Flagstar Servicing Enforcement Order
The CFPB entered into a Consent Order with Flagstar Bank regarding its default mortgage servicing practices. This order is really important. It's the first enforcement action of the CFPB's new servicing rules, and its "benching" remedy that prevents Flagstar from most default servicing until it demonstrates compliance shows that the Bureau is serious about cleaning out the Augean stables of servicing. (The Ocwen order had a much larger dollar figure attached, but was about pre-2014 conduct).
The details given in the consent order tell an all-too-common picture about mortgage servicing.
In 2011, Flagstar had 13,000 active loss mitigation applications but only assigned 25 full-time employees and a third-party vendor in India to review them. For a time, it took the staff up to nine months to review a single application. In Flagstar’s loss mitigation call center, the average call wait time was 25 minutes and the average call abandonment rate was almost 50 percent. And Flagstar’s loss mitigation application backlog numbered well over a thousand.
And we wonder why loss mitigation hasn't been more effective?

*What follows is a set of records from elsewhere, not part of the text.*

Relaxed structures: Hf4Cr3C2N5

The amount of Zr in Hf4Cr3C2N5 was varied, by putting it in place of one Hf atom (site 3 of 4) in cells of 42 and 14 atoms. In each cell the atoms and the lattice relaxed.

Zr substituting for Hf (site 3 of 4) in Hf4Cr3C2N5 (R3m), 8.33% Zr, spin-polarized, relaxed in PBEsol:
42
Lattice="-0.0002 -5.4336 0.0001 -4.7055 -2.7169 -0.0001 1.5681 -0.9054 -16.9322" pbc="T T T"
N -3.137 -7.245 -15.895
N -1.569 -4.528 -15.895
N 0 -1.811 -15.895
Hf -3.139 -5.433 -14.594
Hf -0.001 -5.435 -14.594
Hf -1.567 -2.716 -14.594
C -1.575 -6.336 -13.255
C -3.131 -3.619 -13.255
C 0 -3.629 -13.255
Hf -3.138 -7.245 -11.902
Hf -1.569 -4.528 -11.902
Zr 0 -1.811 -11.885
N -3.119 -5.444 -10.611
N -0.001 -5.411 -10.611
N -1.588 -2.728 -10.611
Cr -1.569 -6.339 -9.516
Cr -3.138 -3.622 -9.516
Cr -0.001 -3.622 -9.516
C -3.138 -7.245 -8.423
C -1.569 -4.528 -8.423
C -0.001 -1.811 -8.425
Cr -3.139 -5.433 -7.504
Cr -0.001 -5.434 -7.504
Cr -1.569 -2.716 -7.504
N -1.568 -6.34 -6.19
N -3.137 -3.623 -6.19
N 0 -3.622 -6.19
Hf -3.137 -7.245 -5.037
Hf -1.568 -4.528 -5.037
Hf 0.001 -1.812 -5.036
N -3.137 -5.434 -3.68
N 0 -5.434 -3.68
N -1.569 -2.717 -3.68
Hf -1.569 -6.339 -2.331
Hf -3.137 -3.622 -2.331
Hf 0 -3.622 -2.331
N -3.137 -7.245 -1.096
N -1.569 -4.528 -1.096
N 0 -1.811 -1.096
Cr -3.137 -5.434 -0.032
Cr 0.001 -5.434 -0.032
Cr -1.568 -2.718 -0.032

Zr substituting for Hf (site 3 of 4) in Hf4Cr3C2N5 (R3m), 25% Zr, spin-polarized, relaxed in PBEsol:
14
Lattice="-3.1409 0 0 1.5705 -2.7201 0 1.5705 0.9067 16.9464" pbc="T T T"
N -1.57 -0.907 1.029
Hf 0 -1.813 2.331
C 0 0 3.662
Zr -1.57 -0.907 5.045
N 0 -1.813 6.358
Cr 0 0 7.417
C 1.57 -0.907 8.532
Cr 0 -1.813 9.437
N 0 0 10.757
Hf 1.57 -0.907 11.907
N 0 -1.813 13.264
Hf 0 0 14.611
N 1.57 -0.907 15.844
Cr 0 -1.813 16.906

84. Respondent shall not acquire the right to service or sub-service any Third Party
Originated Loan that is in default.
It also requires Flagstar to find default subservicers for all third-party loans it services:
85. If a Third Party Originated Loan defaults after Respondent’s acquisition of the
right to service or sub-service such loan, Respondent must assign all component
default servicing activities to a service provider within 10 days of the borrower’s
These requirements continue until Flagstar has demonstrated compliance with the Consent Order's numerous operational reform provisions. In other words, the CFPB has "benched" Flagstar from the default servicing business (other than for self-originated loans) until it complies with the law. This is a critical enforcement development. The typical Consent Order is based around monetary penalties and some injunctive reforms. Monetary penalties alone, however, are never a sufficient deterrent because (1) they are negotiated to something less than the actual harm, and (2) firms further discount the possibility of penalties by the likelihood of enforcement. As a result, penalties will never outweigh the benefits to a firm from legal non-compliance.
A benching remedy starts to change that, both because compliance can be costly and because be taken out of the market can really squeeze firm's market position and potentially even its cashflow position. Will this be the start of a more general trend in financial services remedies? A benching remedy seems utterly antithetical to the SEC (no trading in OTC markets until compliant?) or OCC (no accepting new accounts until compliant?), but that underscores the problem with these regulators--they are intrinsically concerned about not upsetting firms' ability to do business, even firms that are violating the law.
David Dayen has noted in some Tweets that Flagstar might be in a bind here. It can't get new business without cleaning up its act, but the servicing compensation act won't pay for proper servicing. I agree with David that there are serious flaws with the servicing compensation model, but Flagstar assumed the risk of increased default servicing costs when it entered its servicing contracts.